Data Handler
Time Limit: 20 Sec
Memory Limit: 256 MB
题目连接
http://acm.hdu.edu.cn/showproblem.php?pid=4286
Description
You are in charge of data in a company, so you are called “Data Handler”. Different from the data in computer, the data you have are really in huge volume, and each data contains only one integer. All the data are placed in a line from left to right. There are two “hand” to handle the data, call hand “L” and hand “R”. Every hand is between two adjacent data or at the end of the data line.

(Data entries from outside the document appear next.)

O 12.961 5.788 -0.821
O 9.546 0.208 -0.678
O 13.409 3.089 -0.601
O 6.374 3.131 -0.509
O 4.098 2.257 0.578
O 11.197 2.286 0.64
O 4.549 -0.379 0.812
O 14.892 5.034 0.795
O 8.12 5.065 0.784
Nb 2.557 1.188 0.949
Nb 9.662 1.225 0.9
Tm 9.722 6.785 0.919
Tm 6.117 1.374 0.96
Tm 13.201 1.385 0.976
O 7.721 -0.345 1.092
O 11.293 5.033 1.066
O 8.157 2.286 1.319
O 9.466 -2.281 2.387
O 5.889 3.047 2.549
O 12.963 3.115 2.52
O 9.893 0.362 2.62
Nb 7.956 -1.232 2.797
Tm 7.945 4.062 2.816
Nb 11.486 4.239 2.814
O 6.489 -2.316 2.896
O 6.042 0.337 2.977
O 13.075 0.362 3.008
O 10.009 3.115 3.108
O 14.813 2.285 4.309
Nb 13.308 1.225 4.729
Tm 9.769 1.384 4.653
O 11.286 -0.382 4.805
O 11.773 2.286 4.991
O 13.425 0.206 6.306

One Nb vacancy (Nb9O40Tm10, charge -5), loosely relaxed in r2SCAN:
59
Lattice="7.1293 5.411 3.7506 7.1293 -5.411 3.7506 3.2799 5.411 -7.4935" pbc="T T T"
O 4.137 5.218 -6.439
Nb 4.141 3.996 -4.929
O 6.245 5.858 -4.885
O 5.83 3.149 -4.762
Tm 7.862 4.103 -4.66
O 2.643 3.036 -4.305
O 7.573 2.364 -3.106
O 4.323 4.944 -3.068
O 11.635 5.067 -2.903
Nb 6.069 1.295 -2.815
Tm 9.56 1.397 -2.809
O 7.905 8.098 -2.827
O 11.22 8.1 -2.789
O 7.486 5.066 -2.713
O 11.548 2.364 -2.507
O 4.514 2.27 -2.417
O 9.305 3.049 -1.286
O 6.225 0.362 -1.088
Tm 7.829 -1.443 -1.011
Tm 11.261 4.102 -0.956
Nb 7.97 4.368 -1.013
O 9.497 0.246 -0.919
O 13.294 3.149 -0.853
Tm 4.356 4.023 -0.936
O 9.573 5.575 -0.882
O 2.491 0.361 -0.785
Nb 14.983 3.994 -0.688
O 12.875 5.86 -0.733
O 6.476 3.145 -0.614
O 11.154 2.239 0.531
O 4.198 2.269 0.546
O 4.602 -0.358 0.789
O 14.985 5.218 0.821
Nb 9.761 1.001 0.88
Nb 2.643 1.295 0.941
Tm 6.284 1.379 0.939
Tm 13.261 1.451 0.863
O 7.851 5.045 0.887
Tm 9.558 6.788 0.938
O 7.993 -0.367 0.989
O 11.241 5.055 1.087
O 8.358 2.231 1.307
O 6.073 3.034 2.432
O 9.366 -2.267 2.492
O 12.902 3.113 2.452
O 9.975 0.384 2.717
O 6.269 0.163 2.758
Nb 11.486 4.275 2.813
Nb 7.873 -1.041 2.89
O 12.995 0.385 2.912
Tm 8.015 3.968 2.886
O 6.539 -2.362 3.165
O 10.071 3.113 3.174
O 14.613 2.231 4.321
Nb 13.21 1.001 4.748
Tm 9.71 1.45 4.764
O 11.52 -0.468 4.945
O 11.817 2.238 5.1
O 13.477 0.245 6.546

One Nb vacancy (Nb9O40Tm10, charge -4, atomic moments summing to 0.8 μB), loosely relaxed in r2SCAN:
59
Lattice="7.1293 5.411 3.7506 7.1293 -5.411 3.7506 3.2799 5.411 -7.4935" pbc="T T T"
O 4.122 5.219 -6.459
Nb 4.165 4.033 -4.917
O 6.237 5.844 -4.899
O 5.834 3.168 -4.833
Tm 7.867 4.089 -4.667
O 2.674 3.048 -4.314
O 7.57 2.305 -3.139
O 4.368 4.974 -3.084
O 11.647 5.054 -2.886
Nb 6.076 1.244 -2.792
Tm 9.574 1.398 -2.802
O 11.195 8.106 -2.831
O 7.477 5.02 -2.707
O 7.925 7.944 -2.698
O 4.539 2.271 -2.454
O 11.601 2.355 -2.447
O 9.305 3.028 -1.273
O 6.261 0.346 -1.062
Tm 4.349 4 -0.978
Nb 7.969 4.348 -0.998
Tm 7.853 -1.411 -0.932
O 9.505 0.262 -0.902
Tm 11.276 4.09 -0.934
Nb 14.947 4.14 -0.866
O 9.59 5.552 -0.866
O 2.482 0.346 -0.817
O 12.934 5.835 -0.748
O 6.455 3.136 -0.622
O 13.357 3.159 -0.627
O 4.173 2.312 0.591
O 11.129 2.261 0.571
O 4.577 -0.346 0.769
O 15.007 5.106 0.821
Nb 9.705 1.052 0.894
Nb 2.649 1.25 0.903
Tm 13.156 1.326 0.876
O 7.833 5.072 0.878
Tm 9.585 6.788 0.927
O 7.989 -0.346 1.005
Tm 6.249 1.389 0.95
O 11.306 5.066 1.1
O 8.3 2.264 1.305
O 12.95 3.101 2.428
O 9.381 -2.271 2.494
O 6.007 3.063 2.451
O 9.954 0.384 2.697
O 6.269 0.157 2.761
Nb 11.504 4.23 2.808
Nb 7.882 -1.04 2.906
O 12.986 0.38 2.925
Tm 7.988 3.97 2.889
O 10.055 3.106 3.13
O 6.557 -2.372 3.172
O 14.66 2.279 4.335
Nb 13.247 1.085 4.712
Tm 9.671 1.488 4.753
O 11.459 -0.413 4.895
O 11.824 2.286 5.039
O 13.42 0.291 6.507

One interstitial O atom (Nb10O41Tm10, charge -3, atomic moments summing to 0.9 μB), loosely relaxed in r2SCAN:
61
Lattice="7.1293 5.411 3.7506 7.1293 -5.411 3.7506 3.2799 5.411 -7.4935" pbc="T T T"
O 4.009 5.11 -6.406
O 5.664 3.083 -4.9
O 6.105 5.729 -4.859
Tm 7.737 4.04 -4.727
Nb 4.253 4.291 -4.666
O 2.843 3.096 -4.32
O 7.522 2.318 -3.145
O 10.962 7.692 -3.112
O 11.318 5.047 -2.953
O 4.477 5.038 -2.874
Nb 6.093 1.171 -2.817
Tm 9.581 1.411 -2.754
Nb 9.533 6.543 -2.824
O 7.652 5.079 -2.687
O 11.65 2.364 -2.612
O 8.127 7.727 -2.493
O 4.598 2.221 -2.408
O 9.287 3.151 -1.332
O 6.413 0.424 -1.098
Tm 11.37 4.006 -0.967
Nb 14.89 4.256 -0.953
O 9.716 5.737 -1.042
Tm 7.961 -1.354 -0.913
Tm 4.347 4.002 -0.913
Nb 7.847 4.278 -0.926
O 9.506 0.321 -0.776
O 2.373 0.414 -0.817
O 6.112 5.709 -0.772
O 12.98 5.727 -0.801
O 6.421 3.109 -0.58
O 13.468 3.104 -0.647
O 11.22 2.142 0.063
O 4.16 2.302 0.616
O 4.611 -0.349 0.727
O 8.075 5.073 0.833
O 15.098 5.08 0.781
Nb 2.678 1.179 0.893
Tm 6.224 1.37 0.918
Tm 9.692 6.767 0.948
Nb 9.807 1.192 1.045
Tm 13.065 1.471 1.035
O 7.729 -0.372 1.093
O 11.248 4.879 1.152
O 8.272 2.307 1.383
O 9.483 -2.387 2.476
O 11.149 1.92 2.465
O 5.925 3.115 2.452
O 13.163 3.195 2.484
O 9.682 0.09 2.749
Nb 8.014 -1.245 2.784
Tm 7.922 4.058 2.833
O 6.015 0.357 2.916
Nb 11.439 3.954 2.856
O 6.476 -2.312 3.139
O 9.769 3.426 3.645
O 14.841 2.328 4.4
Tm 9.828 1.431 4.543
Nb 13.325 1.213 4.703
O 11.419 -0.303 4.803
O 11.82 2.367 5.029
O 13.466 0.371 6.453

One interstitial Tm atom (Nb10O40Tm11, charge +2, atomic moments summing to 1 μB), loosely relaxed in r2SCAN:
61
Lattice="7.1293 5.411 3.7506 7.1293 -5.411 3.7506 3.2799 5.411 -7.4935" pbc="T T T"
O 4.017 5.179 -6.396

In one day, the company gives you many commands to handle these data, so you should finish them one by one. At the beginning, there are N data, and hand “L” and “R” are in some positions. Each command is one the following formats:
(1)MoveLeft L/R: it means that you should move the hand “L”/”R” left one data unit;
(2)MoveRight L/R: it means that you should move the hand “L”/”R” right one data unit;
(3)Insert L X: it means that you should insert the data that contains X at the right of the hand “L”;
(4)Insert R X: it means that you should insert the data that contains X at the left of the hand “R”;
(5)Delete L: it means that you should delete the one data at the right of the hand “L”;
(6)Delete R: it means that you should delete the one data at the left of the hand “R”;
(7)Reverse: it means that you should reverse all the data between hand “L” and hand “R”.
After finish all the commands, you should record all the data from left to right. So please do it.
Input
The first line contains an integer T(1<=T<=10), the number of test cases.
Then T test cases follow. For each test case, the first line contains an integer N(1<=N<=500000), the number of data at the beginning. The second line contains N integers, means the integer in each data, from left to right. The third line contains two integers L and R (1<=L<=R<=N), the positions of hand “L” and hand “R”. It means that hand “L” is at the left of the L-th data and hand “R” is at the right of the R-th data. The fourth line contains one integer M(1<=M<=500000), the number of commands. Then M lines follow, each line contains a command in the above format. All the integers in the data will in range [-10000,10000].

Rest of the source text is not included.